Boyer’s major work Ellis Island: The Dream of America for actors and orchestra, which celebrates the historic American immigrant experience, has been his most successful composition to date. Premiered in 2002, the work has received over 125 live performances by 55 orchestras, making it one of the most-performed American orchestral works of the last decade. Boyer’s recording of this work was released by Naxos in its American Classics Series in 2005, and was nominated for a GRAMMY Award for Best Classical Contemporary Composition. The League of American Orchestras’ Symphony magazine recently profiled Ellis Island as one of “a handful of recent works by living composers becoming orchestral standards.”

In addition to his work for the concert hall, Boyer is active in the film and television music industry. He has contributed orchestrations (arrangements for orchestra of music by other composers) to 20 Hollywood film scores, from studios including Warner Bros., 20th Century Fox, Paramount Pictures, Disney/Pixar, Universal Pictures, Columbia Pictures, Touchstone Pictures, Lionsgate/Marvel, and Sony Pictures Animation. Film composers for whom Boyer has orchestrated music include Michael Giacchino (the Oscar-winning Up, Star Trek, Cars 2, Super 8, Mission: Impossible III, Speed Racer), Mark Isham (Dolphin Tale, Robert Redford’s The Conspirator), Harry Gregson-Williams (Arthur Christmas) and the late Michael Kamen (Open Range, First Daughter, Against the Ropes). Boyer has twice arranged and orchestrated music for the Academy Awards, including the 2009 telecast. He scored episodes of the TV series Engineering an Empire for The History Channel.

Boyer’s work has been profiled and reviewed in such media outlets as the Associated Press, USA TODAY, Variety,, New York Times, Los Angeles Times, Boston Globe, Dallas Morning News, Hartford Courant, Symphony Magazine, BBC Music Magazine, Gramophone, and many others. Boyer has carried out composer residency work in conjunction with performances of his music around the United States, including at Brown University and Vanderbilt University, and with Orange County’s Pacific Symphony. As conductor, Boyer has led such orchestras as the Brooklyn Philharmonic, Hartford Symphony, Rhode Island Philharmonic, and Richmond Symphony, and has conducted recording sessions from London’s famed Abbey Road and Air Studios to the scoring stages of Los Angeles.

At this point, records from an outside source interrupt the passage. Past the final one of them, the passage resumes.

Formula & System & Functional & Remark & Result \\
\hline
amorphous multicomponent oxide with In, Ga and Zn cations in a mole ratio of 1:2:1 & In atom (neighbours O at 2.18, 2.19, 2.20, 2.21, 2.24 and 2.27 Å; nearest metal Ga at 2.98 Å; 5.17 Å from the defect) at an O vacancy (charge +1; the missing O was bonded to 1 In and 2 Ga; nearest metals Ga at 1.8 Å, Ga at 2.3 Å, In at 3.3 Å, In at 3.3 Å and Ga at 3.5 Å) & r2SCAN & a learned potential made the glass; this form is never the stable one in HSE06 & Ns↑ − Ns↓ in the atom's PAW sphere 0.002 electrons; α minus β p-electron population in the atom's PAW sphere 0.001 electrons; d component of the site-projected spin magnetisation (PAW sphere) 0.000 electrons \\
amorphous gallium-zinc oxide (1:1 Ga:Zn) & Zn atom (neighbours O at 1.91, 1.91 and 2.00 Å; nearest metal Zn at 2.80 Å; 4.52 Å from the defect) at an O vacancy (charge +1; the missing O was bonded to 2 Ga and 1 Zn; nearest metals Ga at 1.9 Å, Zn at 1.9 Å, Ga at 2.5 Å, Zn at 3.0 Å and Ga at 3.4 Å) & LAK on r2SCAN geometries & a learned potential made the glass; this form is never the stable one in HSE06 & Ns↑ − Ns↓ in the atom's PAW sphere 0.001 electrons; α minus β p-electron population in the atom's PAW sphere 0.001 electrons; d component of the site-projected spin magnetisation (PAW sphere) 0.001 electrons \\
amorphous indium-zinc oxide (1:5 In:Zn) & O atom (neighbours Zn at 1.96 Å (which has 3 O), Zn at 2.00 Å (3 O), Zn at 2.08 Å (4 O), In at 2.46 Å (6 O), In at 2.63 Å (6 O); 2.84 Å from the defect) with the most spin in its sphere at an O vacancy (charge +1; the missing O was bonded to 4 Zn; nearest metals Zn at 1.8 Å, Zn at 1.9 Å, Zn at 2.0 Å, Zn at 2.5 Å and Zn at 3.2 Å) & LAK on r2SCAN geometries & a learned potential made the glass; this form is never the stable one in HSE06 & Ns↑ − Ns↓ in the atom's PAW sphere 0.007 electrons; α minus β p-electron population in the atom's PAW sphere 0.094 electrons \\
amorphous gallium-zinc oxide (5:1 Ga:Zn) & Ga atom (neighbours O at 1.90, 1.92, 1.95, 1.96 and 2.09 Å; nearest metal Ga at 2.80 Å; 2.12 Å from the defect) at an O vacancy (charge +1; the missing O was bonded to 3 Ga and 1 Zn; nearest metals Ga at 1.7 Å, Ga at 2.1 Å, Ga at 2.1 Å, Zn at 2.7 Å and Ga at 3.5 Å) & r2SCAN & a learned potential made the glass; this form is never the stable one in HSE06 & Ns↑ − Ns↓ in the atom's PAW sphere 0.002 electrons; α minus β p-electron population in the atom's PAW sphere 0.005 electrons; d component of the site-projected spin magnetisation (PAW sphere) 0.005 electrons \\
a-InGaZnO4 (cooling rate 3 K/ps) & In atom (neighbours O at 2.07, 2.16, 2.20 and 2.59 Å; nearest metal Zn at 3.30 Å; 2.13 Å from the defect) with the most spin in its sphere at an O vacancy holding two H (charge +1; as H2; the missing O was bonded to 1 In, 1 Ga and 1 Zn; nearest metals In at 2.1 Å, Zn at 2.4 Å, Zn at 2.9 Å, Ga at 3.0 Å and Ga at 3.2 Å) & HSE06 on r2SCAN geometries & a learned potential made the glass; it may ionize in a larger cell; this form is never the stable one in HSE06 & Ns↑ − Ns↓ in the atom's PAW sphere 0.240 electrons; α minus β p-electron population in the atom's PAW sphere 0.075 electrons; d component of the site-projected spin magnetisation (PAW sphere) 0.009 electrons \\
amorphous multicomponent oxide with In, Ga and Zn cations in a mole ratio of 3:1:1 & Zn atom (neighbours O at 1.90, 1.92, 2.07 and 2.11 Å; nearest metal In at 3.08 Å; 4.74 Å from the defect) at an O vacancy holding two H (charge +1; as two H on metals; the missing O was bonded to 1 In and 3 Zn; nearest metals Zn at 2.0 Å, Zn at 2.1 Å, In at 2.2 Å, Zn at 2.8 Å and Zn at 3.3 Å) & HSE06 on r2SCAN geometries & a learned potential made the glass; the structure isn't a minimum in HSE06; this form is never the stable one in HSE06 & Ns↑ − Ns↓ in the atom's PAW sphere -0.001 electrons; α minus β p-electron population in the atom's PAW sphere 0.002 electrons; d component of the site-projected spin magnetisation (PAW sphere) 0.005 electrons \\
amorphous Ga2O3 & O atom (neighbours Ga at 1.84 Å (which has 4 O), Ga at 1.91 Å (3 O), Ga at 1.91 Å (5 O); 2.94 Å from the defect) at an O vacancy (charge +1; the missing O was bonded to 3 Ga; nearest metals Ga at 1.7 Å, Ga at 2.3 Å, Ga at 3.1 Å, Ga at 3.3 Å and Ga at 3.6 Å) & LAK on r2SCAN geometries & a learned potential made the glass; this form is never the stable one in HSE06 & Ns↑ − Ns↓ in the atom's PAW sphere 0.007 electrons; α minus β p-electron population in the atom's PAW sphere 0.051 electrons \\

DFT results

reaction Ru(acac)(CO)2* → Ru(acac)(CO)* + CO* on Ru(0001), acac: acetylacetonate; RPBE//rev-vdW-DF2 (remark: this method puts whole depositions too far uphill); reaction energy with each species adsorbed separately -0.89 eV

First-principles data

CuInTe2 (P3m1) was studied in PET-MAD-S 1.6 (machine-learned potential), where its bulk modulus B equals 45 GPa. In the lab, CuInTe2 (I-42d) shows a bulk modulus of 36 GPa.
Within LAK, orthorhombic hafnium monosilicide (Cmmm, No. 65) is found to have a DOS within ~0.2 eV of E$_{F}$ of 0.422 states/eV per atom and a mean Fermi speed of 5.708 10⁵ m/s.
Within mBJ, trigonal ordered Cd$_{0.5}$Zn$_{0.5}$S$_{0.5}$Se$_{0.5}$ (P3m1, No. 156) (on the lattice of HgZnSSe) is found to have a calculated energy band gap of 2.06 eV. Measurements on Cd0.5Zn0.5S0.5Se0.5 (wurtzite, P63mc) find a band gap of 2.43 eV (film, 300 K, optical transmission).
rhombohedral ordered Sn$_{0.25}$Si$_{0.75}$ (R3m, No. 160) (on the lattice of GeSi3) was studied in PET-OMAD-S (machine-learned potential), where its lowest q = 0 optical phonon frequency ν$_{opt}$ (minus sign if imaginary) equals 21.82 cm-1.
tetragonal ordered InAs$_{0.25}$Sb$_{0.75}$ (P$\bar{4}$m2, No. 115) was studied in PBEsol, where its atomic volume equals 33.0 Å³/atom.
orthorhombic ordered InCl$_{0.5}$I$_{0.5}$ (Amm2, No. 38) (+0.75% uniaxial strain along [010]) was studied in HSE06@PBE, where its calculated lowest direct bandgap equals 1.673 eV.
rhombohedral zinc germanium dinitride (R3m, No. 160) was studied in HSE06, where its calculated energy band gap equals 0.43 eV. In the lab, ZnGeN2 (Pna21) shows a band gap of 3.4 eV (direct).
hcp Ru (P63/mmc) (at 8 GPa) was studied in revTPSS, where its DOS within ~0.2 eV of E$_{F}$ equals 0.751 states/eV per atom and its mean Fermi speed equals 7.120 10⁵ m/s.
Within HSE06@PBE, monoclinic ordered Al$_{0.25}$In$_{0.25}$Ga$_{0.5}$P$_{0.75}$As$_{0.25}$ (Pm, No. 6) is found to have a calculated energy band gap of 1.73 eV.
trigonal HfSSe (P3m1, No. 156) was studied in LDA, where its atomic volume equals 21.7 Å³/atom.
rhombohedral KCrSe$_{2}$ (R3m, No. 160) (on the lattice of KTiSe2) was studied in PBEsol, where its max. atomic spin moment m$_{s}$ equals 2.974 μB.
Within PBEsol, tetragonal ordered RbBr$_{0.5}$I$_{0.5}$ (P4/mmm, No. 123) (on the lattice of Cs2BrI) (remark: without LO-TO splitting) is found to have a highest phonon wavenumber at q = 0 (without LO–TO splitting) of 67 cm-1.
Within PBEsol, monoclinic PdPtGeSi (Pm, No. 6) (+1% biaxial strain in the (001) plane) is found to have an atomic volume of 15.6 Å³/atom.
Within PBE, CsCl-type AgLi is found to have a ρ$_{calc}$ of 5.907 g/cc, a mean distance to the closest neighbouring atom of 2.757 Å, a unit-cell parameter a of 3.184 Å and an average distance from the Li site to its 8 nearest neighbors of 2.757 Å. In the lab, it shows a density of 5.99 g/cm³ (CsCl type) and a = 3.174 Å (cubic).
Within HSE06@PBE, orthorhombic AlB$_{7}$N$_{8}$ (Cmm2, No. 35) (-3% uniaxial strain along [001]) is found to have a calculated energy band gap of 5.27 eV.
AlPt3 (Pm-3m) was studied in PBEsol, where its atomic volume equals 14.5 Å³/atom.
trigonal lanthanum scandium oxide (P3m1, No. 156) was studied in PBE, where its hole effective mass (harmonic mean over directions) equals 2.005 m_e.
Within PBE+D3(BJ), orthorhombic GaB$_{3}$SbAs$_{3}$ (Ima2, No. 46) (Cm order with 42% unlike pairs) (remark: doubtful: it includes the strain energy of another functional's geometry) is found to have a relative energy E$_{rel}$ (reference: R3m ordering) of 11.03 meV per atom.
Within PBEsol, tetragonal gallium(III) phosphate (I$\bar{4}$, No. 82) is found to have a Voigt–Reuss–Hill shear modulus of 18.49 GPa, a VRH Young's modulus of 44.00 GPa, an elastic constant C$_{11}$ of 55.70 GPa, an elastic constant C$_{12}$ of -10.81 GPa and an elastic constant C$_{13}$ of 20.21 GPa.
Within HSE06, a 2D slab of ordered Hf$_{0.5}$Zr$_{0.5}$Se$_{2}$ (-1.5% uniaxial strain along a shortest lattice vector) is found to have a calculated lowest direct bandgap of 0.960 eV.
Sc2MnGeTe5 (P3m1) was studied in rev-vdW-DF2, where its unit-cell parameter a equals 4.120 Å, its c lattice constant equals 16.95 Å, its ρ$_{calc}$ equals 5.700 g/cc and its mean distance to the closest neighbouring atom equals 2.881 Å.
Within Stillinger-Weber (force field), Cd4HgSe5 (P3m1) is found to have an atomic volume of 27.8 Å³/atom.
Within PBEsol+D3, tetragonal beryllium monoxide (P4$_{2}$/mnm, No. 136) (+2% biaxial strain in the (001) plane, other dimensions held) is found to have a ΔE vs. the undeformed cell of 6.767 meV per atom and an average in-plane stress (σ$_{xx}$ + σ$_{yy}$)/2 (tensile > 0) of 7.665 GPa.
tetragonal CsReS$_{4}$ (I4$_{1}$/amd, No. 141) was studied in HSE06, where its calculated energy band gap equals 1.81 eV.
First-principles data

B3AlP3As (Pmm2) / DFT (PBEsol) / compression modulus 131 GPa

Simulation summary

ωB97M-V//ωB97X-D3(BJ) run on gaseous Ti(MeCp)F3, name: trifluoro(methylcyclopentadienyl)titanium finished: C 2p AO contribution to the ionized MO (vertical ionization) = 77 %, Ti 3d AO contribution to the ionized MO (vertical ionization) = 11 %, F 2p AO contribution to the ionized MO (vertical ionization) = 6 %, H 1s AO contribution to the ionized MO (vertical ionization) = 4 %, r_rms of the orbital vacated on vertical ionisation = 1.9 Å
ωB97M-V/SMD//B3LYP-D4 run on aqueous cleavage of the B-N bond of B(OH)2-NHBH2 (a cluster model of boron nitride) by OH⁻, 3 added explicit waters, c(etchant) = 1 mol/L, along the associative path (remark: this method missed its lab check) finished: in vacuo electronic energy contribution to the free energy of activation at 25 °C = 130.8 kJ mol⁻¹, continuum solvation component of the Gibbs free energy barrier at 25 °C = -36.6 kJ mol⁻¹, zero-point energy contribution to the Gibbs free energy of activation at 25 °C = -14.6 kJ mol⁻¹, thermal enthalpy component of the free energy barrier at 25 °C = -1.7 kJ mol⁻¹, −TΔS‡ at 25 °C = 4.2 kJ mol⁻¹
PBE0-D3(BJ)/SMD//B3LYP-D4 with no outer waters and a literature proton hydration energy run on the aqueous equilibrium [Ga(C2H7NO)(H2O)4]³⁺ ⇌ [Ga(C2H7NO)(OH)(H2O)3]²⁺ + H⁺, ligand, in any protonation state: ethanolamine (remark: the same calculation in ωB97M-V/SMD missed its lab check; the method's mean absolute error on like measurements is 4.1 log units) finished: pK_a at 25 °C = -1.5
RPBE//PBE0-D3(BJ) run on gas-phase reaction Al(C2H5)2Br → Al(C2H5)2 + Br (remark: not checked against measurements) finished: ΔH_rxn at 298 K = 401.5 kJ mol⁻¹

Boyer was born in Providence, Rhode Island in 1970, and began composing at the age of 15. His first major composition was a large-scale Requiem Mass in memory of his grandmother, composed while only a teenager. He was named to the first All-USA College Academic Team, comprised of “the 20 best and brightest college students in the nation,” by USA TODAY in 1990. Boyer received his Bachelor’s degree from Rhode Island College, which awarded him an honorary Doctor of Music degree in 2004. He received Master of Music and Doctor of Musical Arts degrees from The Hartt School of the University of Hartford, which named him its 2002 Alumnus of the Year. There his teachers included Larry Alan Smith and Harold Farberman. Following his doctoral work, Boyer studied privately with John Corigliano in New York, then moved to Los Angeles to study film and TV scoring at the USC School of Music, where his teachers included the late Elmer Bernstein. In 1996, Boyer was appointed to the faculty at Claremont Graduate University, where he holds the Helen M. Smith Chair in Music and the rank of Full Professor. Boyer resides in Altadena, in the San Gabriel Foothills just north of Los Angeles.